Simplification of Numbers, mainly thanks to Include

 - No more nesting of Module and Module Type, we rather use Include.
 - Instead of in-name-qualification like NZeq, we use uniform
   short names + modular qualification like N.eq when necessary.
 - Many simplification of proofs, by some autorewrite for instance
 - In NZOrder, we instantiate an "order" tactic.
 - Some requirements in NZAxioms were superfluous: compatibility
   of le, min and max could be derived from the rest.
 - NMul removed, since it was containing only an ad-hoc result for
   ZNatPairs, that we've inlined in the proof of mul_wd there.
 - Zdomain removed (was already not compiled), idea of a module
   with eq and eqb reused in DecidableType.BooleanEqualityType.
 - ZBinDefs don't contain any definition now, migrate it to ZBinary.

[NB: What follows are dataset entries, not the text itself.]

When K5Mo4Re7O31 (space group Amm2) is calculated with r²SCAN, the formation energy per atom is -1.96 eV/atom.

When potassium tetrafluoroargentate(III) (KAgF4) (space group I4/mcm) is calculated with PBE, the volume is 18.1 A^3/atom. Experiment gives KAgF4 (I4/mcm) a volume of 16.17 Å³/atom (diffraction).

Simulation summary

Task: estimate the r²SCAN result for arsenic in silicon (001) under antimony at Δμ = −0.65 eV.
Answer: specific surface energy 0.991 J/m2, clearing threshold in Δμ -1.07 eV, distance in chemical potential to a phase boundary 0.42 eV and energy of the segregated relative to the unsegregated state -1.36 eV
First-principles data

short-circuited NiSi2/o-ZrO2/NiSi2 heterostructure (polar Pca2_1 phase, Si-terminated electrodes, all layers (001)-oriented), 8 cation planes thick, fluorite-type NiSi2 strained to fit the film, abrupt single-domain model, polarization counted from cubic fluorite, planes counted from the interface that the polarization points away from by r2SCAN+rVV10 (remark: not checked against measurements; the electrode is strained by up to 5.8%; an electrode reconstructed) -> layer-averaged cation Bader charge (cation layer 7) 2.67 e, layer-averaged cation Bader charge (cation layer 8) 2.31 e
First-principles data

Calculations on SiH3SiH2SiH2 on Si-terminated C54-TiSi2(111) with rev-vdW-DF2 yield a minimum Si-Si bond length between adsorbate and surface of 2.38 Å, a minimum adsorbate–surface Si–Ti distance of 2.79 Å, a minimum adsorbate–surface H–Si distance of 1.83 Å, a minimum adsorbate–surface H–Ti distance of 1.85 Å, a longest Si-H bond length in the adsorbate of 1.80 Å and a r_max(Si–Si), adsorbate-internal bonds of 2.36 Å.
With rev-vdW-DF2, we obtain for SiH on Si-terminated tetragonal MoSi2(112) (remark: the surface itself rearranges) a minimum Si-Si bond length between adsorbate and surface of 2.36 Å, a minimum adsorbate–surface Si–Mo distance of 2.65 Å and an intramolecular Si–H bond length of the adsorbed species of 1.50 Å.
With rev-vdW-DF2, we obtain for SiHCl2 on Ni/Si-terminated NiSi(111) a minimum Si-Si bond length between adsorbate and surface of 2.35 Å, a longest Cl-Si bond length in the adsorbate of 2.08 Å and an intramolecular Si–H bond length of the adsorbed species of 1.49 Å.
Calculations on SiCl2F adsorbed on Si-terminated tetragonal WSi2(112) with rev-vdW-DF2 (remark: some starts fell apart, so it may be short-lived) yield a minimum Si-Si bond length between adsorbate and surface of 2.33 Å, an intramolecular F–Si bond length of the adsorbed species of 1.60 Å and an intramolecular Si–Cl bond length of the adsorbed species of 2.06 Å.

2D heterostructure CaI2/Cu2WS4 / r²SCAN+rVV10 with HSE06 band edges / CBO (CaI2 − Cu2WS4): 1.42 eV
Zr(0001) (P63/mmc)/AgCoO2(0001) (P63/mmc) stack / r²SCAN+rVV10 (remark: this method failed a lab check: work of separation) / ideal work of separation (W_sep): 2.85 J/m^2
WSi2N4 on SnS2 / r²SCAN+rVV10 with HSE06 band edges / CBO (WSi2N4 − SnS2): 1.96 eV
W(110) on Mo2N(001) (anti-anatase structure) / r²SCAN+rVV10 / separation work: 4.53 J/m^2 / Wad (capped at 2γ_metal): 4.53 J/m^2 / θc: 80.9 deg / equilibrium interface separation deq: 2.19 Å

DFT results

Within HSE06, Tl2Se5 in C2/m is found to have an E_form of -0.15 eV atom⁻¹.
DFT results

With PBEsol on HSE06 geometries, we obtain for a substitutional carbon impurity at the oxygen site adjacent to a substitutional nitrogen impurity at the oxygen site in monoclinic hafnium dioxide (charge +2, spin 1/2, on the O site with 3 Hf at a mean 2.08 Å and the O site with 3 Hf at a mean 2.08 Å, about C1 symmetry, nucleus: O with 4 Hf at 2.11 to 2.32 Å, 3.52 Å from the atom with the most spin) an isotropic ¹⁷O hyperfine constant A_iso of -6.06 MHz, a ¹⁷O dipolar hyperfine coupling T (A∥ = a_iso + 2T) of -1.82 MHz, a nuclear quadrupole coupling constant of ¹⁷O of -0.62 MHz and a spin density integrated over the atom's Voronoi cell of 0.013 electrons.
Calculations on wurtzite GaN(0001) sandwiched between short-circuited Zr(0001) electrodes (8 cation planes thick, hcp Zr strained to fit the film, single domain) with r2SCAN+rVV10 (remark: not checked against measurements) yield a minor principal strain imposed on the electrode to fit the film (positive in tension) of -1.7 % and a maximum principal strain of the electrode matched to the film (tensile positive) of -1.7 %.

Computed values

formula & symmetry & theory & DOS near E$_{F}$ (about ±0.2 eV) [states/eV per atom] \\
\hline
ZrTi3N4 & C2/m & DFT-PBE & 0.421 \\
Computed values

With DFT (LDA), we obtain for La4Ru4AlGa (space group C2) a DOS within ~0.2 eV of EF of 0.522 states/eV per atom.
With vdW-DF-C09, we obtain for TaNbPt3 (space group P4mm) a DOS within ~0.2 eV of EF of 0.567 states/eV per atom.
Calculations on V2S3Se (space group P3m1, #156) (at the lattice parameters of Cr2S3Se) with vdW-DF-cx yield a DOS within ~0.2 eV of EF of 0.746 states/eV per atom, a spin polarisation near the Fermi level of -5.04 % and a maximum atom-resolved spin moment of 0.567 μ_B.
With DFT-PBEsol, we obtain for Au4CoRu4 (space group I4/mmm, #139) a DOS within ~0.2 eV of EF of 1.230 states/eV per atom, a spin polarisation near the Fermi level of -29.26 % and a maximum atom-resolved spin moment of 1.940 μ_B.
Calculations on ZrPtGa (space group P-62m) with r²SCAN+rVV10 yield a DOS within ~0.2 eV of EF of 0.234 states/eV per atom.
With DFT-PBEsol, we obtain for WPbF6 (space group I4/m, #87) a DOS within ~0.2 eV of EF of 1.905 states/eV per atom.
With DFT-PBEsol, we obtain for Mo5Ru4Nb (space group P4/mmm, #123) a DOS within ~0.2 eV of EF of 1.263 states/eV per atom.
With DFT-HSE06, we obtain for YbPt5 (space group Cm) (+2% biaxial strain in the (001) plane, other dimensions held) a DOS within ~0.2 eV of EF of 0.823 states/eV per atom.
With DFT-r2SCAN, we obtain for ZnNi3 (space group I4/mmm, #139) (remark: doubtful: the average over energy may be far from the value at the Fermi level itself, and can even change the other way) a DOS within ~0.2 eV of EF of 0.854 states/eV per atom.
Calculations on C49 zirconium disilicide with DFT (LDA) yield a DOS within ~0.2 eV of EF of 0.224 states/eV per atom.
Calculations on θ-TaN (space group P-6m2) (-3.6% biaxial strain in the (10-10) plane, other dimensions held) with DFT-PBEsol yield a DOS within ~0.2 eV of EF of 0.046 states/eV per atom, an elastic strain energy of 87.71 meV atom⁻¹ and a ⟨σ∥⟩ (tension positive) of -39.95 GPa.
Calculations on Al6ZnMgEu2 (space group C222, #21) ((100) plane strained biaxially by -1.5%) with DFT-r2SCAN yield a DOS within ~0.2 eV of EF of 0.600 states/eV per atom, a spin polarisation near the Fermi level of 55.17 %, a maximum atom-resolved spin moment of 6.880 μ_B, an elastic strain energy of 4.291 meV atom⁻¹ and a ⟨σ∥⟩ (tension positive) of -2.123 GPa.
With GAM, we obtain for TiMo5 (space group Cmmm) a DOS within ~0.2 eV of EF of 0.474 states/eV per atom.
Calculations on SnSb (tin antimonide) (space group R3m, #160) with mBEEF yield a DOS within ~0.2 eV of EF of 0.096 states/eV per atom.
With AM05, we obtain for HfLa2O2 (space group I4/mmm, #139) a DOS within ~0.2 eV of EF of 1.412 states/eV per atom.
With DFT-PBEsol, we obtain for Pt8Zr (space group I4/mmm) a DOS within ~0.2 eV of EF of 0.911 states/eV per atom.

Computed values

CsAsF6 in R-3m by r²SCAN => cell volume per atom 17.8 Å3/atom
LiMgNiScO4 in P4/mmm by r2SCAN+U => cell volume per atom 9.4 Å3/atom
Bi2PtIr2Te4 (bismuth platinum iridium telluride) in P-3m1 by r2SCAN+rVV10 => cell volume per atom 25.0 Å3/atom
Ti-Pd-In compound TiPd4In3 in Pmmn by r²SCAN => cell volume per atom 16.9 Å3/atom
LiIn3Al2As4Te2 in P-4m2 by r2SCAN+rVV10 => cell volume per atom 27.5 Å3/atom
NaSiSe2 in P2/c by r2SCAN+rVV10 => cell volume per atom 25.3 Å3/atom
Bi7O8(SO4)3 in P1 by r²SCAN => cell volume per atom 13.2 Å3/atom
Tl2In32Se15S31 in Pm by HSE06 => cell volume per atom 31.4 Å3/atom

DFT results

SrZnGa2Sn (Imm2), (100) surface, 6.7 Å film by HISS (remark: doubtful: it includes the strain energy of another functional's geometry) => surface energy 0.7 J/m²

Crystal & Space group & System & Method & Computed band-gap energy [eV] \\
\hline
ordered InP$_{0.5}$As$_{0.5}$ & P$\bar{4}$m2 & at p = 2 GPa & optB88-vdW & 0.0 \\
La$_{2}$AuAgAl$_{6}$ & P4mm & ε_[010] = -2%, uniaxial & PBE & 0.0 \\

First-principles data

tetragonal Sc₂Si₂O₇ (#96) | DFT-r2SCAN | calculated band-gap energy: 5.14 eV
orthorhombic Mg₂SiO₄ (#51) | DFT-HSE06 | calculated band-gap energy: 5.54 eV [measured: Mg2SiO4 (forsterite, olivine, Pnma): band gap = 8.8 eV (approximate)]
orthorhombic Li₂GeSe₃ (#36) | DFT-HSE06 | calculated band-gap energy: 2.58 eV
α-Na₂S₂ | DFT-HSE06 | calculated band-gap energy: 1.91 eV
tetragonal ordered GaSb₀.₅P₀.₅ (#122) | DFT-r2SCAN | calculated band-gap energy: 1.20 eV
orthorhombic Cd₃Be₁₂PoTe₁₄ (#44) | DFT-r2SCAN | calculated band-gap energy: 1.51 eV
tetragonal ordered Mg₀.₂₅Cd₀.₂₅Zn₀.₅BeTe₂ (#81) | DD-RSH-CAM with spin-orbit coupling | calculated band-gap energy: 2.85 eV
monoclinic Nd₂Zn₂SbAsO₂ (#10) | DFT-HSE06 (remark: 4f levels left out) | calculated band-gap energy: 1.00 eV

InTl2 [I4/mmm] | SevenNet-l3i5 (machine-learned potential) | formation energy per atom: 0.00 eV atom⁻¹
OsCu5 [Cmmm], on the lattice of OsPt5 | DFT-PBEsol | calculated energy gap: 0.00 eV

Computed values

C15 Ir2Ca(3 3 1) slab (space group Fd-3m, no. 227) by r2SCAN meta-GGA => surface energy σ 1.86 J/m²
Sn6GaTe8(01-12) slab (space group R-3, no. 148) by r²SCAN+rVV10 => surface energy σ 0.27 J/m²
BTe(0001) slab (space group P6_3/mmc, no. 194) by r²SCAN+rVV10 => surface energy σ 0.15 J/m²
Ba3SrSb2O9 (space group P63/m), (0001) surface by r2SCAN meta-GGA => surface energy σ 0.91 J/m²
half-Heusler SnRhTi(3 1 1) slab by r2SCAN meta-GGA => surface energy σ 1.33 J/m²
CrFeY2O6(2 1 -1) slab (space group P2_1/c, no. 14) by r2SCAN meta-GGA => surface energy σ 1.47 J/m²
Sn7GaBe8As16(1 0 2) slab (space group I-4, no. 82) by r2SCAN meta-GGA => surface energy σ 0.80 J/m²
spinel Fe2MnO4(1 0 0) slab (space group Fd-3m, no. 227) by r²SCAN+U+rVV10 => surface energy σ 1.49 J/m²
Si3P4(0 0 1) slab (space group I-42m, no. 121) by r2SCAN meta-GGA => surface energy σ 0.78 J/m²
Au6Ca(1 1 2) slab (space group C2/c, no. 15) by r2SCAN meta-GGA => surface energy σ 0.89 J/m²
Al2NiY(0 4 1) slab (space group Cmcm, no. 63), non-spin-polarized by DFT (PBEsol) => surface energy σ 1.62 J/m²
W2Zr(1 1 0) slab (space group Fd-3m, no. 227) by DFT (PBEsol) => surface energy σ 3.25 J/m²
YPd2Cu2Ag (space group Imm2), (011) surface by r2SCAN meta-GGA => surface energy σ 1.44 J/m²
GaZr3O(1 3 0) slab (space group Cmcm, no. 63) by r²SCAN+rVV10 => surface energy σ 1.81 J/m²
Pb2NaSe3(1 0 5) slab (space group Immm, no. 71) by r²SCAN+rVV10 => surface energy σ 0.40 J/m²
Ho2NBr2(0001) slab (space group R-3m, no. 166) by r²SCAN+rVV10 => surface energy σ 0.14 J/m²
Ti5Al2CN2 (space group R-3m), (10-11) surface by r2SCAN meta-GGA => surface energy σ 2.13 J/m²
Y3Si5(0 1 1) slab (space group Fdd2, no. 43) by r2SCAN meta-GGA => surface energy σ 1.04 J/m²
Zr3Hf6N(3 3 1) slab (space group Cmc2_1, no. 36) by r2SCAN meta-GGA => surface energy σ 1.97 J/m²
Ir2SrO6(0001) slab (space group P-31m, no. 162) by r2SCAN meta-GGA (remark: may be polar) => surface energy σ 1.08 J/m²
CuAl (space group Pm-3m), (221) surface by r2SCAN meta-GGA => surface energy σ 1.02 J/m²
AlIn7Sb8(3 3 1) slab (space group F-43m, no. 216) by r²SCAN+rVV10 (remark: may be polar) => surface energy σ 0.69 J/m²
In2TeSe(10-13) slab (space group P-6m2, no. 187) by r2SCAN meta-GGA => surface energy σ 0.40 J/m²
orthorhombic perovskite ZrCaO3(1 0 1) slab by r²SCAN+rVV10 => surface energy σ 1.54 J/m²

Computed values

| formula | symmetry | theory | result |
|---|---|---|---|
| TlReO4 | P213 | DFT-HSE06 | calculated least direct gap 4.92 eV |
| orthorhombic Ba$_{2}$CdSe$_{3}$ | #62 | DFT-HSE06 | calculated least direct gap 2.58 eV |
| orthorhombic LiCaAs | #62 | HSE06+D3 | calculated least direct gap 1.62 eV; density 3.57 g/cm³; energy above competing phases -107 meV/atom |
| TaNbO4Br2 | Pm | HSE06+D3 | calculated least direct gap 2.59 eV; density 6.18 g/cm³; energy above competing phases 1 meV/atom |
| Zn2Sb3I | C2/c | DFT-HSE06 | calculated least direct gap 1.81 eV; density 5.73 g/cm³; energy above competing phases 29 meV/atom |
| trigonal Li$_{2}$CeP$_{2}$ | #164 | DFT-r2SCAN | calculated least direct gap 0.95 eV |
| orthorhombic Na$_{3}$In$_{2}$As$_{3}$ | #59 | DFT-HSE06 | calculated least direct gap 0.27 eV |
| rhombohedral Ca$_{6}$PN$_{3}$ | #146 | r²SCAN+rVV10 | calculated least direct gap 1.53 eV |
| tetragonal UOBr$_{4}$ | #87 | DFT-HSE06 | calculated least direct gap 2.33 eV |
| orthorhombic ZnInSbTe | #31 | DFT-HSE06 | calculated least direct gap 1.08 eV |
| orthorhombic ZnGeAsP | #26 | DFT-HSE06 | calculated least direct gap 0.98 eV; density 4.72 g/cm³; energy above competing phases 15 meV/atom |
| orthorhombic Sr$_{2}$PbO$_{3}$ | #71 | DFT-HSE06 | calculated least direct gap 3.11 eV |
| monoclinic CaBe(CO$_{3}$)$_{2}$ | #5 | DFT-HSE06 | calculated least direct gap 7.60 eV |
| hexagonal yttrium oxide sulfide (Y$_{2}$O$_{2}$S) | #194 | DFT-HSE06 | calculated least direct gap 4.16 eV |
| orthorhombic Ba$_{2}$TaO$_{3}$N | #71 | r²SCAN+rVV10 | calculated least direct gap 1.12 eV |
| orthorhombic NaMgBi | #36 | DFT-HSE06 | calculated least direct gap 0.38 eV |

Simulation summary

formula; symmetry; theory; volume [Å3/atom]
rubidium indium lutetium sulfide Rb2InLuS4; P2/m; optPBE-vdW; 26.5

First-principles data

According to r2SCAN, the tetragonal tungsten bronze Ba3Ta5O15(110) surface (top layer half a plane of Ba, then O) has a surface energy of 1.29 J/m².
First-principles data

Q: What does DFT-r2SCAN give for the (112) surface of Th2Tl in I4/mcm?
A: The work function φ is 3.40 eV.

Task: estimate the DD-RSH-CAM with spin-orbit coupling result for Li2Tl2GeTe4 in C222.
Answer: theoretical band gap 1.14 eV

Task: estimate the r2SCAN+rVV10 result for BaAsF in Cmcm.
Answer: V/N 23.6 A^3/atom

Task: estimate the DFT-r2SCAN result for Sr4Os6O19 in I23.
Answer: formation energy per atom -1.83 eV per atom

Task: estimate the r2SCAN, intrinsic part, bands filled at 300 K result for half-Heusler HfCoBi in F-43m.
Answer: unconventional spin Hall conductivity (r²SCAN, spin polarisation along the spin flow) 0 ħ/e S/cm and spin Hall conductivity σSH from the r2SCAN meta-GGA -3 ħ/e S/cm

Q: What does DFT-r2SCAN give for the (110) face of Ag2HgGeTe3S in Cm?
A: The surface energy per unit area is 0.25 J m⁻².

Q: What does DFT-r2SCAN give for Sr4Ta2O9 in P-3c1?
A: The density is 6.21 g/cm3, the energy above the convex hull of competing phases is 42 meV per atom and the cohesive energy (E_coh) is 6.46 eV per atom.

Task: estimate the DFT-r2SCAN result for ScZrBi in I4/mmm.
Answer: √⟨v_F²⟩ 3.10 10⁵ m/s, plasma energy along the a direction 3.67 eV, b-axis plasma frequency 3.67 eV and unscreened plasma frequency along c 2.44 eV

Task: estimate the Boltzmann equation in r2SCAN+rVV10, with N's mass set to 227 result for AcN in P63mc (temperature: 300, mass of: N, mass: 227.0).
Answer: relative coherence contribution to the lattice thermal conductivity at 300 K (BTE, r2SCAN, one element's mass changed) 0.99 %, r2SCAN BTE 4ph share of heat-carrying phonon scattering at T = 300 K with mass substitution on one element 6.4 %, mean free path above which phonons carry half of the heat at 300 K (Boltzmann transport equation, r²SCAN, altered mass for one element) 37.6 nm, lattice thermal conductivity along the a axis at 300 K from the Boltzmann transport equation in r2SCAN with the atomic mass of one element changed 6.31 W/mK, r2SCAN lattice thermal conductivity κ_lat in the b direction at 300 K from the Boltzmann transport equation with one element's mass altered 6.31 W/mK and lattice thermal conductivity along the c axis at 300 K (BTE, r2SCAN, one element's mass modified) 7.98 W/mK

Q: What does DFT-r2SCAN give for UPd6Cu in P4/mmm?
A: The density is 12.38 g/cm3, the energy above the convex hull of competing phases is 8 meV per atom, the cohesive energy (E_coh) is 4.66 eV per atom and the D(EF) is 0.47 per eV per atom.

Q: What does r2SCAN+rVV10 give for ZrSnF6 in P2/c?
A: The formation energy per atom is -3.48 eV per atom.

Task: estimate the r2SCAN+rVV10 result for the (10-11) face of HoAu3Al7 in R-3c.
Answer: surface energy per unit area 1.56 J m⁻²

At the HISS level, the (110) CaNiIn₄ surface [No. 63] (4.2 Å thick layer) (remark: doubtful: it includes the strain energy of another functional's geometry) shows a surface energy of 0.93 J m-2.
According to DFT-PBEsol, the (001) Pd₄Al surface [No. 198] (13.2 Å thick layer) has a work function of 4.76 eV.
According to DFT-r2SCAN, a neutral Sn vacancy (4-fold site) in Rh3Sn7 [Im-3m] (40-atom cell) has a density of electronic states g(E) within roughly 0.4 eV on either side of the Fermi level of 0.347 states/eV per atom.
At the DFT-PBEsol level, L10 CoNi [No. 123] shows a unit-cell edge length a of 2.424 Å, a cell parameter along the c axis of 3.534 Å, a crystal density of 9.404 g/cc, an average distance from each atom to its closest neighbor of 2.424 Å and a shortest interatomic distance of 2.424 Å.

{"compound": "InGaZnO4 in the amorphous phase", "system": "O atom (bonded to 1 In, 2 Ga and 1 Zn; 3.88 Å from the defect) at interstitial H (charge +1; as a hydroxyl; nearest metals Ga at 2.5 Å, In at 2.7 Å, In at 2.8 Å, Ga at 3.1 Å and In at 3.1 Å)", "method": "HSE06 on r2SCAN geometries", "remark": "such values missed their lab check; a learned potential made the glass", "C_Q(¹⁷O) [MHz]": 4.16}
{"compound": "In-Ga-O in the amorphous phase (In:Ga at. ratio 2:1)", "system": "O atom (bonded to 4 In; 3.55 Å from the defect) at interstitial H (charge +1; as a hydroxyl; nearest metals In at 2.6 Å, In at 2.6 Å, In at 2.9 Å, In at 3.2 Å and Ga at 3.4 Å)", "method": "LAK on r2SCAN geometries", "remark": "such values missed their lab check; a learned potential made the glass", "C_Q(¹⁷O) [MHz]": -1.89}
{"compound": "amorphous In-Ga-Zn oxide (In:Ga:Zn = 1:3:2)", "system": "O atom (bonded to 2 Ga and 2 Zn at 1.89 to 2.04 Å), defect-free, quenched sample 7", "method": "LAK on r2SCAN geometries", "remark": "such values missed their lab check; a learned potential made the glass", "C_Q(¹⁷O) [MHz]": 2.36}
{"compound": "amorphous 2:1:1 indium-gallium-zinc oxide", "system": "O atom (bonded to 2 In and 1 Ga at 1.86 to 2.18 Å), pristine, quenched model 3", "method": "HSE06 on r2SCAN geometries", "remark": "such values missed their lab check; a learned potential made the glass", "C_Q(¹⁷O) [MHz]": -4.86}
{"compound": "amorphous In-Ga-Zn oxide (In:Ga:Zn = 5:1:6)", "system": "O atom (bonded to 1 In and 3 Zn; 2.65 Å from the defect) at an O vacancy holding one H (charge +1; as H on metal; the missing O was bonded to 2 In and 2 Zn; nearest metals Zn at 2.2 Å, In at 2.2 Å, Zn at 2.6 Å, Zn at 2.6 Å and In at 2.7 Å)", "method": "LAK on r2SCAN geometries", "remark": "such values missed their lab check; a learned potential made the glass", "C_Q(¹⁷O) [MHz]": -2.40}
{"compound": "amorphous In-Ga-Zn oxide (In:Ga:Zn = 2:2:1)", "system": "O atom (bonded to 3 In; 3.00 Å from the defect) (the higher in coupling of 2 such) at interstitial H (charge -1; as H on metal; nearest metals In at 1.8 Å, Ga at 2.7 Å, In at 2.9 Å, Ga at 3.3 Å and Ga at 3.7 Å)", "method": "r²SCAN", "remark": "such values missed their lab check; a learned potential made the glass; usually not the lowest form at this charge; includes a lasting rearrangement of the glass", "C_Q(¹⁷O) [MHz]": 5.76, "electric-field-gradient (EFG) asymmetry η": 0.79}
{"compound": "amorphous 4:1:1 indium-gallium-zinc oxide", "system": "O atom (bonded to 3 In and 1 Zn; 3.21 Å from the defect) at interstitial H (charge -1; as a hydroxyl; nearest metals In at 2.4 Å, In at 2.5 Å, In at 2.8 Å, In at 2.9 Å and In at 2.9 Å)", "method": "LAK on r2SCAN geometries", "remark": "such values missed their lab check; a learned potential made the glass; it may ionize in a larger cell; metals trap two of the electrons, and in HSE06 such forms are almost never as stable as charge +1; includes a lasting rearrangement of the glass", "C_Q(¹⁷O) [MHz]": 1.55}
{"compound": "amorphous 1:3:6 indium-gallium-zinc oxide", "system": "O atom (bonded to 1 In and 3 Zn at 1.89 to 2.22 Å), pristine, quenched model 3", "method": "LAK on r2SCAN geometries", "remark": "such values missed their lab check; a learned potential made the glass", "C_Q(¹⁷O) [MHz]": 1.86}
{"compound": "In-Ga-O in the amorphous phase (In:Ga at. ratio 1:1)", "system": "O atom (bonded to 3 In; to 4 In without the defect; 3.74 Å from the defect) at interstitial H (charge +1; as a hydroxyl; nearest metals In at 2.7 Å, In at 2.7 Å, In at 2.9 Å, Ga at 2.9 Å and In at 3.0 Å)", "method": "r²SCAN", "remark": "such values missed their lab check; a learned potential made the glass", "C_Q(¹⁷O) [MHz]": 2.43, "electric-field-gradient (EFG) asymmetry η": 0.29}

git-svn-id: svn+ssh://scm.gforge.inria.fr/svn/coq/trunk@12489 85f007b7-540e-0410-9357-904b9bb8a0f7

1 files changed, 0 insertions, 59 deletions

diff --git a/theories/Numbers/Integer/Abstract/ZDomain.v b/theories/Numbers/Integer/Abstract/ZDomain.v
deleted file mode 100644
index 500dd9f535..0000000000
--- a/theories/Numbers/Integer/Abstract/ZDomain.v
+++ /dev/null
@@ -1,59 +0,0 @@
-(************************************************************************)
-(*  v      *   The Coq Proof Assistant  /  The Coq Development Team     *)
-(* <O___,, * CNRS-Ecole Polytechnique-INRIA Futurs-Universite Paris Sud *)
-(*   \VV/  **************************************************************)
-(*    //   *      This file is distributed under the terms of the       *)
-(*         *       GNU Lesser General Public License Version 2.1        *)
-(************************************************************************)
-(*                      Evgeny Makarov, INRIA, 2007                     *)
-(************************************************************************)
-
-(*i $Id$ i*)
-
-Require Import Bool.
-Require Export NumPrelude.
-
-Module Type ZDomainSignature.
-
-Parameter Inline Z : Set.
-Parameter Inline Zeq : Z -> Z -> Prop.
-Parameter Inline Zeqb : Z -> Z -> bool.
-
-Axiom eqb_equiv_eq : forall x y : Z, Zeqb x y = true <-> Zeq x y.
-Instance eq_equiv : Equivalence Zeq.
-
-Delimit Scope IntScope with Int.
-Bind Scope IntScope with Z.
-Notation "x == y" := (Zeq x y) (at level 70) : IntScope.
-Notation "x # y" := (~ Zeq x y) (at level 70) : IntScope.
-
-End ZDomainSignature.
-
-Module ZDomainProperties (Import ZDomainModule : ZDomainSignature).
-Open Local Scope IntScope.
-
-Instance Zeqb_wd : Proper (Zeq ==> Zeq ==> eq) Zeqb.
-Proof.
-intros x x' Exx' y y' Eyy'.
-apply eq_true_iff_eq.
-rewrite 2 eqb_equiv_eq, Exx', Eyy'; auto with *.
-Qed.
-
-Theorem neq_sym : forall n m, n # m -> m # n.
-Proof.
-intros n m H1 H2; symmetry in H2; false_hyp H2 H1.
-Qed.
-
-Theorem ZE_stepl : forall x y z : Z, x == y -> x == z -> z == y.
-Proof.
-intros x y z H1 H2; now rewrite <- H1.
-Qed.
-
-Declare Left Step ZE_stepl.
-
-(* The right step lemma is just transitivity of Zeq *)
-Declare Right Step (@Equivalence_Transitive _ _ eq_equiv).
-
-End ZDomainProperties.
-
-